> The problem
According to the book acknowledgments, which camp is the subject of the extensive research in The Remnant?

> Reading text
==================================================

To Sir Ben Kingsley, thank you for writing such a heartwarming forward to my biography and for spending time with me. Your portrayal of Holocaust characters is unforgettable and we, the survivors, are grateful and indebted to you.
To Dr. Lillian Kaplan, my psychiatrist, who was the first person with whom I felt safe enough to cry. You will never realize the great impact you had on my life. You died too early and I miss you greatly.
To Dr. Michael Nissenblatt, my oncologist and healer, who promised me a long life and kept his promise.
To Michael Walenta, the general manager of WGVU-TV Public Media, Ken Kolbe, assistant manager, and Phil Lane, product manager, for our amazing experience filming in Poland that enabled me to find and share with my daughter the haunts of my past, including my bunk in Auschwitz and the basement apartment where I lived with my mother after the war. Your sensitivity allowed me to relive those experiences without any trauma.
To Milton Nieuwsma — it was your guidance and support that sparked in me the will to write my memoir. The first book we wrote together started my journey.
To my tattooist in Birkenau, your kind words to a frightened six-year-old resonate even today: “I’ll give you a very neat number. If you ever survive, you can buy a blouse with a long sleeve and nobody will know what happened to you”. It has been seventy-eight years since you were murdered, but I still remember you.
I am indebted to the late Dr. Michael G. Kesler for the extensive research in his book The Remnant on the Displaced Persons camp in Landsberg am Lech, where we both resided.
To all the synagogues, churches, schools, organizations and especially the Institute of Holocaust and Genocide Studies at Raritan Valley Community College. Thank you for inviting me to share my story of the Shoah. The audience letters I received showed that my story resonated.
Malcolm and I are indebted to the publishers on both sides of the Atlantic for placing their trust in us and for helping us bring this book to fruition. It has been a joy to work with both Katy Follain of Quercus Books in London and Peter Joseph of Hanover Square Press in New York. Their passion for the book has been inspirational.
We could not have done this without the negotiating skills of our agent, Adam Gauntlett, at Peters Fraser and Dunlop, and his colleagues in the international department, Becky Wearmouth, Lucy Barry and Antonia Kasoulidou.
To Malcolm, whose vision inspired this book. I would never have accomplished this without your determination to see it to completion.

==================================================

> Data for analysis
DFT results

| compound | symmetry | system | theory | remark | result |
|---|---|---|---|---|---|
| Ag2CuSn | P2_1/m, No. 11 | (010) surface plane, thickness t = 9.3 Å | DFT (PBE) | - | nearest-neighbor distance averaged over all atoms 2.747 angstrom; distance between the top and bottom atomic planes of the slab 7.228 angstrom; minimum nearest-neighbour distance 2.682 angstrom |
| CsY | - | (10-10) film, about 8 Å thick, with K for the outermost Cs | DFT (PBEsol) | - | nearest-neighbor distance averaged over all atoms 3.492 angstrom; z_max − z_min of the atomic positions 7.760 angstrom; d_NN between a substituted site and the rest of the film 4.353 angstrom |
| NiCu4 | - | film with its surfaces parallel to the (001) planes, film thickness ~11 Å, {311}-oriented with respect to the parent cubic axes, Al in place of the outermost Cu | DFT (PBE) | - | nearest-neighbor distance averaged over all atoms 2.513 angstrom; z_max − z_min of the atomic positions 9.642 angstrom; d_NN between a substituted site and the rest of the film 2.490 angstrom |
| InGa2Al2P5 | R3m, No. 160 | (11-20) surface plane, thickness t = 7.8 Å | DFT (PBEsol) | - | nearest-neighbor distance averaged over all atoms 2.353 angstrom; distance between the top and bottom atomic planes of the slab 6.825 angstrom; minimum nearest-neighbour distance 2.314 angstrom |
| orthorhombic thallous fluoride | Pbcm, No. 57 | nanosheet, 1L | rev-vdW-DF2 | - | nearest-neighbor distance averaged over all atoms 2.462 angstrom; z_max − z_min of the atomic positions 3.165 angstrom; lattice constant a 5.284 angstrom; unit cell dimension b 5.285 angstrom |
| Bi4Sb2TeS8 | - | nanosheet | DFT (PBEsol) | - | nearest-neighbor distance averaged over all atoms 2.717 angstrom; z_max − z_min of the atomic positions 6.846 angstrom; lattice constant a 3.989 angstrom; unit cell dimension b 20.69 angstrom; average nearest-neighbor distance around Te (CN = 3) 3.083 angstrom; average nearest-neighbor distance around S (CN = 3) 2.758 angstrom |
| chalcopyrite MgSiAs2 | I-42d | (110) surface, 10.5 Å film | DFT (PBEsol) | - | nearest-neighbor distance averaged over all atoms 2.392 angstrom; distance between the top and bottom atomic planes of the slab 9.350 angstrom; minimum nearest-neighbour distance 2.241 angstrom |
| orthorhombic copper germanium selenide | - | (100) surface plane, thickness t = 6.1 Å | DFT (PBE) | - | nearest-neighbor distance averaged over all atoms 2.379 angstrom; distance between the top and bottom atomic planes of the slab 4.511 angstrom; minimum nearest-neighbour distance 2.358 angstrom |
| IrMn | P4/mmm, No. 123 | (110) surface plane, thickness t = 9.2 Å | DFT-LDA | doubtful | nearest-neighbor distance averaged over all atoms 2.563 angstrom; distance between the top and bottom atomic planes of the slab 7.663 angstrom; minimum nearest-neighbour distance 2.551 angstrom |
| Pd2BiSb | P-6m2 | (11-20) surface, 10.5 Å film | DFT (PBE) | - | nearest-neighbor distance averaged over all atoms 2.726 angstrom; distance between the top and bottom atomic planes of the slab 8.576 angstrom; minimum nearest-neighbour distance 2.634 angstrom |
| ZrSSe | C2/m, No. 12 | nanosheet, 1L | r2SCAN+D3(BJ) | - | nearest-neighbor distance averaged over all atoms 2.598 angstrom; z_max − z_min of the atomic positions 3.190 angstrom; lattice constant a 3.738 angstrom; unit cell dimension b 6.462 angstrom |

==================================================

> Response below
The Displaced Persons camp in Landsberg am Lech.